7. "Help" and wild thrashing isn't guaranteed
Krista-Lynn pointed out that the boy she saved wasn't creating enough of a scene for those who missed his fall to notice. This is apparently common in cases of drownings, as Water Safety Ireland states that drownings often happen "quickly and silently." Be aware of kids who seem to be bobbing up and down with widened eyes.
8. Designate water watchers
It's important for there to always be a 100% dedicated supervisor to swimming children at all times. No phones, no head-turning conversations, no distraction of any kind. If you need to take a break or leave your post for whatever reason, make sure someone else is there to take your place. This airline safety tip works well when it comes to supervising kids in the water.
9. Keep wheels at bay
The boy Krista-Lynn saved from drowning fell into the water after zooming around the pool with his brothers. It's so easy for kids on tricycles, peddle cars, scooters, skateboards, roller skates and so on to swerve or miss a corner and go flying into the pool. Worse still, such wheeled devices can weigh the child down and trap them underwater, as was the case with the toddler from Krista-Lynn's story.
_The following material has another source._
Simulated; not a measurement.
{"formula": "SnPO3F", "space_group": "P2_1/c", "property": "point defect", "of": {"defect": "In on Sn's site"}, "method": {"name": "HSE06 supercell at one k-point, with the atoms held where r²SCAN+rVV10 left them after a search in PBEsol, and corrected for its size", "program": "VASP 6.6.1, with our DFT code for the band gap and the permittivities, and pydefect 0.10.1 for the correction", "known_error": "Twenty donors' levels were 0.13 eV from measured ones on average, but the eight deeper than 0.1 eV were 0.3 off and the worst 1.2."}, "notes": ["Charges from +1 to −1 were calculated, in a supercell of 96 atoms whose images lie 10.3 Å apart. There, at one mean-value k-point, away from Γ, VASP relaxed ten defect structures with PBEsol, and then, with r²SCAN+rVV10, the best at each charge that the defect held. A relaxation stops, often at its first step in the second functional, once it is predicted to gain under 4 meV more in the first or 8 meV in the second, and that gain is counted. One that runs out of steps may have up to 50 meV left. The size correction (after Kumagai and Oba) uses a static permittivity of 7.8 to 8.9 by axis.", "Only the nearest neighbours are listed, so longer bonds may be left out.", "The remaining notes are on the crystal's structure and ground state.", "The gap in r²SCAN+rVV10 is typically 20 to 30% too narrow, by our tests."], "caution": "Some of these results are doubtful; see the notes after them.", "structure": {"cell": {"a": 4.623, "b": 12.443, "c": 6.099, "beta": 98.1}, "sites": [["Sn", "4e", 0.0289, 0.1249, 0.2655], ["P", "4e", 0.4029, 0.6483, 0.8419], ["O", "4e", 0.2132, 0.7302, 0.7071], ["O", "4e", 0.2401, 0.5752, 0.9829], ["O", "4e", 0.3138, 0.1948, 0.5387], ["F", "4e", 0.4998, 0.5718, 0.6614]], "relaxed_in": "r²SCAN+rVV10", "starting_structure": "a calculated one from the Materials Project"}, "values": {"host_band_gap_eV": 4.45, "stable_charges": [1, 0, -1], "transition_levels": [{"charges": "+1/0", "above_valence_band_eV": 1.6, "below_conduction_band_eV": 2.85}, {"charges": "0/-1", "above_valence_band_eV": 1.92, "below_conduction_band_eV": 2.53}]}, "ground_state": {"method": "r²SCAN+rVV10", "program": "our DFT code", "energy_above_hull_meV_per_atom": 0, "magnetic_order": "none"}, "notes_on_the_results": {"notes": ["VASP then ran HSE06 on three of the defect's structures and on the perfect cell, with the atoms held. Those are the states that were stable in r²SCAN or might become so, and the hybrid hasn't tested any other charge. The valence-band top is the perfect cell's highest level, moved by r²SCAN's step from its k-point to the true top, and the gap of 4.5 eV is HSE06's by our DFT code. These values leave out spin–orbit coupling, which narrows the ground state's gap by 0.02 eV.", "As the Fermi level rises through the gap, the defect's charge goes from +1 to 0, then −1. (+1/0) lies 1.60 eV above the valence-band top and 2.85 eV below the conduction-band bottom. (0/−1) lies 1.92 eV above the valence-band top and 2.53 eV below the conduction-band bottom.", "Counting from the valence-band top, the study from r²SCAN+rVV10's energies, in the same gap, has (+1/0) at 1.37 eV; (0/−1) at 1.90 eV.", "At a charge of −1, it has 3 O at 2.40 to 2.56 Å, where Sn had 3 O at 2.14 to 2.20 Å. At a charge of 0, with one unpaired electron and 71% of the atoms' spin on one In, it has 3 O at 2.13 to 2.19 Å, where Sn had 3 O at 2.14 to 2.20 Å. At a charge of +1, it has 6 O at 2.08 to 2.46 Å, where Sn had 3 O at 2.14 to 2.20 Å, and lies 0.4 Å off the site, and one O atom has moved 1.8 Å towards the defect's site.", "HSE06 often makes so wide a gap too narrow, by a few tenths of an eV or, in the widest, by over 2 eV, so levels may lie further from one edge or both than is given, and one just inside the true gap may be missed."]}, "run_times": {"this_property": ["Our DFT code, r²SCAN single point (24 atoms, 24 k-points): 14 s on 4 vCPUs (AMD EPYC).", "Our DFT code, r²SCAN single point (24 atoms, 112 k-points): 11 s on 16 vCPUs (AMD EPYC).", "Our DFT code, r²SCAN single point with band energies, 3 runs (24 atoms): from 7 s (24 k-points, bands at 24 k-points) to 13 s (56 k-points, bands at 4 k-points) on 16 vCPUs (AMD EPYC), summing to 33 s.", "Our DFT code, HSE06 single point with band energies (24 atoms, 18 k-points, bands at 1 k-point): 2.1 min on 16 vCPUs (AMD EPYC).", "Our DFT code, r²SCAN DFPT Γ-point phonons, permittivity and Born charges with their ground state (24 atoms, 24 k-points, further k-points of its own for the field's response): 65 s on 16 vCPUs (AMD EPYC).", "pydefect, finite-size charge corrections, 11 runs: 2 to 3 s each on 4 vCPUs (AMD EPYC), summing to 29 s.", "Its runs, timed or not, include those on the perfect crystal, and the semilocal search for the defect's structures."]}}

10. Know when to not keep your nose out
If Krista-Lynn hadn't have intervened, that toddler would have drowned. It's easy for parents or guardians to get distracted for a brief moment, and in that moment, anything can happen. This is where the village mentality should kick in, and you should act as fast as you would hope someone else would if your child was the one in danger.
"Had I waited a second longer, anticipating the boy's parents or someone closer would have rescued him, or done nothing fearing I'd look overly dramatic for running to his aid, the toddler I saved very likely would have died by drowning," Krista-Lynn says.